Wednesday is set to be the worst day, with temperatures of over 30ºC predicted across almost the whole country and highs of anything up to 42ºC in southern areas.
The Aemet state weather agency has issued heat warnings in 23 of Spain’s 50 provinces
The Aemet state weather agency has issued heat warnings in 23 of Spain’s 50 provinces – the majority of them yellow, the lowest in the three-level scale. But orange alerts, the second highest, have been issued in Seville and Córdoba – where temperatures are expected to hover close to or over 40ºC – and on the Canary Islands of Fuerteventura, Gran Canaria and Lanzarote, where thermometers will hit 38ºC. Temperatures of at least 35ºC are expected in other provinces.
As well as those areas on orange alert, the places expected to suffer the highest temperatures are Jaén, Huelva and Toledo (39ºC), Ciudad Real (38ºC), Teruel, Zaragoza, Albacete and Madrid (37ºC) and Huesca, Cuenca, Tarragona, Navarre and Valencia (36ºC). Meanwhile, thermometers in Guadalajara, Barcelona, Girona, Lleida, El Hierro, La Gomera, La Palma and Tenerife are predicted to touch 34ºC.
Seasonal temperature records are expected to be broken in many cases. Aemet spokeswoman Ana Casals says the current levels are “between seven and 15 degrees higher than usual, practically across the entire Iberian peninsula.”
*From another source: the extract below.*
2.835, 4.01], [-8.019, -1.418, 4.01], [-6.015, -8.506, 4.01], [-4.01, -1.418, 4.01], [-8.019, 0.0, 6.015], [-10.024, -4.253, 6.015], [0.0, 0.0, 6.015], [-2.005, -4.253, 6.015], [-4.01, 0.0, 6.015], [-6.015, -4.253, 6.015], [-8.019, -5.671, 6.015], [-6.015, 1.418, 6.015], [-4.01, -5.671, 6.015], [-2.005, 1.418, 6.015], [-7.951, 4.105, 7.85], [-7.99, -7.111, 8.023], [-3.998, -6.946, 8.147], [-8.077, -1.414, 8.038], [-5.914, 2.715, 8.044], [-2.051, -2.767, 7.914], [-5.937, -8.443, 7.968], [-6.061, -2.835, 8.057], [-10.104, -2.854, 8.093], [-4.03, -1.37, 8.104], [-8.02, 5.354, 9.858], [-4.165, -5.514, 10.282], [-8.124, 0.173, 9.93], [-6.182, -4.056, 10.222], [-8.14, -6.014, 10.232], [-3.587, 0.005, 10.197], [-10.136, -4.339, 10.069], [-1.988, -3.936, 10.039], [-1.748, 1.484, 9.907], [-5.941, 1.401, 10.164], [-5.618, -1.445, 11.623], [-8.512, 3.491, 11.604], [-8.386, -0.913, 12.184], [-4.479, -6.384, 12.728], [-5.035, 3.003, 12.368], [-4.145, -9.828, 12.227], [-8.358, -3.894, 12.296], [-4.963, 0.388, 13.751], [-10.416, 1.369, 12.813], [-2.733, -0.797, 12.706], [-6.262, -8.046, 12.976], [-5.428, -4.091, 13.497], [-9.963, -5.972, 13.605], [-10.307, -1.809, 13.519], [-7.647, -0.196, 14.832], [-8.395, 4.103, 14.55], [-2.766, 1.554, 15.137], [-4.216, -1.957, 15.244], [-7.295, -3.077, 15.354], [-3.384, -6.061, 15.879], [-7.209, -6.172, 14.961], [-10.196, -3.938, 15.492], [-5.637, 3.336, 15.68], [-9.692, 1.871, 15.708], [-5.032, 0.47, 17.374], [-0.55, 0.418, 16.53], [-5.612, -7.578, 16.8], [-5.448, -4.137, 16.854], [-8.998, -1.663, 17.483], [-7.735, 1.237, 18.046], [-2.492, -0.153, 18.515], [-3.984, 3.077, 18.089], [-6.08, -1.872, 18.577], [-8.134, -4.6, 18.07], [-6.93, 4.642, 18.264], [-11.836, -3.223, 18.515], [-3.105, -3.51, 18.29], [-5.317, -5.973, 19.24], [-9.009, 3.284, 19.776], [-2.307, 2.287, 20.451], [-8.437, -6.47, 20.919], [-4.339, -7.578, 22.094], [-8.999, -2.41, 20.43], [-4.964, 0.81, 20.725], [-12.002, -5.23, 21.308], [-7.139, -0.728, 23.061], [-3.078, -1.906, 21.706], [-7.226, 2.868, 21.987], [-6.023, -3.856, 21.904], [-10.096, 0.687, 21.302]]}, "structure_relaxed_in_r2scan": {"lattice_angstrom": [[-8.019, 5.671, 0.0], [-4.01, -11.341, 0.0], [-3.121, 0.875, 40.845]], "species": ["As", "Y", "Y", "Y", "Y", "Y", "Y", "Y", "Y", "Y", "As", "As", "As", "Y", "Ga", "As", "Y", "As", "Ga", "Y", "Y", "Y", "Y", "Y", "Y", "As", "As", "Y", "As", "Ga", "As", "Ga", "As", "Y", "Y", "Ga", "Ga", "Y", "Ga", "Ga", "As", "Ga", "Ga", "Ga", "Ga", "As", "As", "As", "As", "Ga", "As", "Ga", "As", "Ga", "As", "Ga", "As", "Ga", "As", "Ga", "As", "Ga", "As", "Ga", "As", "Ga", "As", "Ga", "As", "Ga", "As", "Ga", "As", "Ga", "As", "Ga", "As", "Ga", "As", "Ga", "As", "Ga", "As", "Ga", "As", "Ga", "As", "Ga", "As", "Ga", "As", "Ga", "As", "Ga", "As", "Ga", "As", "Ga", "As", "Ga", "As", "Ga", "As", "Ga", "As", "Ga", "As", "Ga", "As", "Ga", "As", "Ga", "As", "Ga", "As", "Ga", "As", "Ga", "As", "As", "As", "As", "As", "Ga", "Ga", "Ga", "Ga", "Ga", "As", "Ga", "Ga", "Ga", "As", "Ga", "Ga", "As", "As", "As", "As", "Y", "Ga", "As", "Ga", "Y", "Y", "Y", "As", "Y", "Ga", "As", "Ga", "As", "Ga", "Y", "Y", "Y", "Y", "Ga", "Y", "Y", "Y", "Ga", "As", "As", "As", "As", "As", "Ga", "Y", "Y", "Y", "Y", "Y", "Y", "Y", "Y", "Y", "As", "Ga", "Y", "Y", "Y", "Y", "Y", "Y", "Y", "Y", "Y", "Y"], "cartesian_positions_angstrom": [[-6.944, -1.85, -17.016], [-6.135, -4.695, -17.421], [-7.592, 5.952, -17.38], [-4.265, -7.77, -16.982], [-1.218, -5.946, -16.023], [-1.158, -2.428, -15.868], [-2.741, 1.092, -15.826], [-6.22, 1.164, -16.352], [-8.283, -7.154, -16.11], [-9.027, -3.838, -15.55], [-3.619, -4.052, -15.966], [-10.683, -6.119, -14.709], [-10.888, -1.993, -14.504], [-5.405, -1.852, -14.416], [-2.511, -0.947, -13.741], [-6.881, -8.068, -13.68], [-5.248, -5.875, -14.189], [-7.2, -3.86, -13.466], [-7.556, 0.707, -13.654], [-7.847, 3.574, -12.666], [-2.364, -4.271, -13.081], [-4.352, -9.76, -12.998], [-4.33, 1.21, -12.483], [-8.84, -5.976, -12.545], [-9.073, -1.974, -12.29], [-3.868, -6.274, -11.692], [-5.479, -1.11, -11.45], [-5.588, -3.953, -11.174], [-1.863, -2.964, -10.577], [-5.482, 3.208, -10.668], [-1.964, 1.164, -10.288], [-7.661, 5.463, -10.378], [-10.048, -3.962, -10.318], [-7.396, 0.904, -10.424], [-6.225, -7.423, -10.65], [-3.342, -0.887, -10.186], [-8.035, -5.393, -9.844], [-2.929, -5.265, -9.24], [-7.305, -2.29, -9.758], [-5.437, -3.551, -8.331], [-8.492, -0.835, -8.253], [-6.187, -8.766, -8.051], [-6.029, 2.74, -8.154], [-10.159, -2.812, -8.054], [-1.826, -2.541, -7.891], [-7.832, 4.423, -8.055], [-4.007, -1.49, -7.915], [-4.265, -7.276, -7.968], [-8.066, -7.105, -7.984], [-4.01, 0.0, -6.015], [-6.015, -4.253, -6.015], [-8.019, -5.671, -6.015], [-6.015, 1.418, -6.015], [-4.01, -11.341, -6.015], [-2.005, -4.253, -6.015], [-4.01, -5.671, -6.015], [-2.005, 1.418, -6.015], [-8.019, 0.0, -6.015], [-10.024, -4.253, -6.015], [-6.015, -8.506, -4.01], [-4.01, -1.418, -4.01], [-6.015, -2.835, -4.01], [-8.019, -7.088, -4.01], [-10.024, -2.835, -4.01], [-8.019, 4.253, -4.01], [-2.005, -2.835, -4.01], [-4.01, -7.088, -4.01], [-6.015, 2.835, -4.01], [-8.019, -1.418, -4.01], [-4.01, -5.671, -2.005], [-2.005, 1.418, -2.005], [-4.01, 0.0, -2.005], [-6.015, -4.253, -2.005], [-8.019, 0.0, -2.005], [-10.024, -4.253, -2.005], [0.0, 0.0, -2.005], [-2.005, -4.253, -2.005], [-8.019, -5.671, -2.005], [-6.015, 1.418, -2.005], [-2.005, -2.835, 0.0], [-4.01, -7.088, 0.0], [-6.015, -8.506, 0.0], [-4.01, -1.418, 0.0], [-6.015, 2.835, 0.0], [-8.019, -1.418, 0.0], [-10.024, -2.835, 0.0], [-8.019, 4.253, 0.0], [-6.015, -2.835, 0.0], [-8.019, -7.088, 0.0], [0.0, 0.0, 2.005], [-2.005, -4.253, 2.005], [-4.01, -5.671, 2.005], [-6.015, -9.924, 2.005], [-8.019, -5.671, 2.005], [-6.015, 1.418, 2.005], [-8.019, 0.0, 2.005], [-10.024, -4.253, 2.005], [-4.01, 0.0, 2.005], [-6.015, -4.253, 2.005], [-10.024, -2.835, 4.01], [-8.019, 4.253, 4.01], [-2.005, -2.835, 4.01], [-4.01, -7.088, 4.01], [-6.015, -2.835, 4.01], [-8.019, -7.088, 4.01], [-6.015, 2.835, 4.01], [-8.019, -1.418, 4.01], [-6.015, -8.506, 4.01], [-4.01, -1.418, 4.01], [-8.019, 0.0, 6.015], [-10.024, -4.253, 6.015], [0.0, 0.0, 6.015], [-2.005, -4.253, 6.015], [-4.01, 0.0, 6.015], [-6.015, -4.253, 6.015], [-8.019, -5.671, 6.015], [-6.015, 1.418, 6.015], [-4.01, -5.671, 6.015], [-2.005, 1.418, 6.015], [-7.936, 4.089, 7.84], [-7.984, -7.094, 8.02], [-3.988, -6.942, 8.145], [-8.072, -1.412, 8.023], [-5.887, 2.716, 8.047], [-2.048, -2.768, 7.924], [-5.936, -8.44, 7.979], [-6.07, -2.843, 8.054], [-10.096, -2.855, 8.099], [-4.036, -1.38, 8.074], [-8.016, 5.366, 9.833], [-4.147, -5.513, 10.278], [-8.065, 0.165, 9.915], [-6.176, -4.087, 10.167], [-8.133, -6.064, 10.264], [-3.591, -0.01, 10.179], [-10.124, -4.34, 10.065], [-1.948, -3.962, 10.046], [-1.756, 1.466, 9.91], [-5.894, 1.381, 10.148], [-5.577, -1.535, 11.629], [-8.53, 3.573, 11.619], [-8.353, -0.925, 12.166], [-4.554, -6.388, 12.719], [-5.121, 2.991, 12.425], [-4.147, -9.841, 12.228], [-8.338, -3.879, 12.289], [-4.892, 0.326, 13.701], [-10.434, 1.395, 12.823], [-2.718, -0.874, 12.733], [-6.288, -8.091, 13.009], [-5.446, -4.128, 13.564], [-9.993, -5.927, 13.58], [-10.267, -1.756, 13.509], [-7.608, -0.17, 14.809], [-8.401, 4.072, 14.592], [-2.751, 1.535, 15.168], [-4.196, -1.994, 15.234], [-7.31, -3.119, 15.312], [-3.503, -6.021, 15.778], [-7.33, -6.237, 14.952], [-10.233, -3.901, 15.468], [-5.728, 3.036, 15.703], [-9.767, 1.872, 15.715], [-4.996, 0.486, 17.295], [-0.525, 0.433, 16.53], [-5.707, -7.543, 16.848], [-5.458, -4.104, 16.874], [-9.055, -1.576, 17.517], [-7.679, 1.393, 17.888], [-2.471, -0.173, 18.53], [-4.034, 3.106, 18.171], [-6.109, -1.852, 18.582], [-8.144, -4.552, 18.037], [-6.912, 4.743, 18.35], [-11.814, -3.196, 18.532], [-3.111, -3.545, 18.338], [-5.369, -5.943, 19.278], [-8.996, 3.264, 19.774], [-2.371, 2.365, 20.521], [-8.521, -6.362, 20.913], [-4.341, -7.545, 22.096], [-9.015, -2.515, 20.443], [-4.945, 0.742, 20.713], [-12.167, -5.201, 21.333], [-7.102, -0.742, 23.046], [-3.12, -1.985, 21.677], [-7.18, 2.877, 21.948], [-6.051, -3.844, 21.913], [-9.925, 0.627, 21.254]]}}], "notes_on_the_results": {"notes": ["in cell 1 the two interfaces together are rich in the semiconductor's anions, as the search could choose among a face's endings and add atoms; a real contact with fewer to draw on could have another barrier", "in cell 1 none of the contact's atoms is clear of the semiconductor's, so the Fermi level is the reacted layer's, which needn't be a metal", "the chemical potentials given are in the middle of the range that the two crystals allow; the search could add or remove atoms at those, as if from a reservoir, and the interface energy includes what that gained; had the two crystals been their only source, with pure elements left over, the same cells would give about −3.3 J/m², or less if those elements reacted in turn", "in its cell the two crystals have mixed, so the interface isn't abrupt: the barrier there is that of the mixed layer found, and not of the contact's own crystal and face, and the interface energy includes the heat of that reaction, as far as this thin cell and short search let it go", "in cell 1 the thin contact has sheared, changed its structure or lost its order, as most atoms in its middle have left its crystal's sites, and the interface energy includes what that gained", "the calculated gap is 0.2 to 0.4 eV narrower than the measured one"]}, "run_times": ["structure search with the learned potential PET-MAD, 2 runs (189 to 190 atoms): 668 to 796 s each on 16 vCPUs (AMD EPYC).", "r²SCAN relaxation in our DFT code (189 atoms): 281 s on 60 vCPUs (AMD EPYC).", "r²SCAN single point in our DFT code (189 atoms): 364 s on 60 vCPUs (AMD EPYC)."]}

For instance, the previous highest temperature recorded in Seville in May, according to the current statistical series, which began in 1981, was on May 12, 1999, when thermometers hit 39.1ºC. Thus, if forecasts are correct, the Andalusian capital will on Wednesday record its hottest May day in 30 years. And many other major cities are expected to do the same, including Madrid.
Even so, the phenomenon cannot technically be described as a heatwave, because that requires three straight days of significantly above-average heat, Casals explains. This will only happen in the Canary Islands, where “there will be a heat wave between May 11 and 16.”
After Wednesday, she says an “anticyclone will allow an area of low pressure to enter” from the northwest, which will bring a general drop in temperatures and rain.
“Friday will be cooler, but by then temperatures will have risen so much that, even if they drop, they will remain high,” she warns.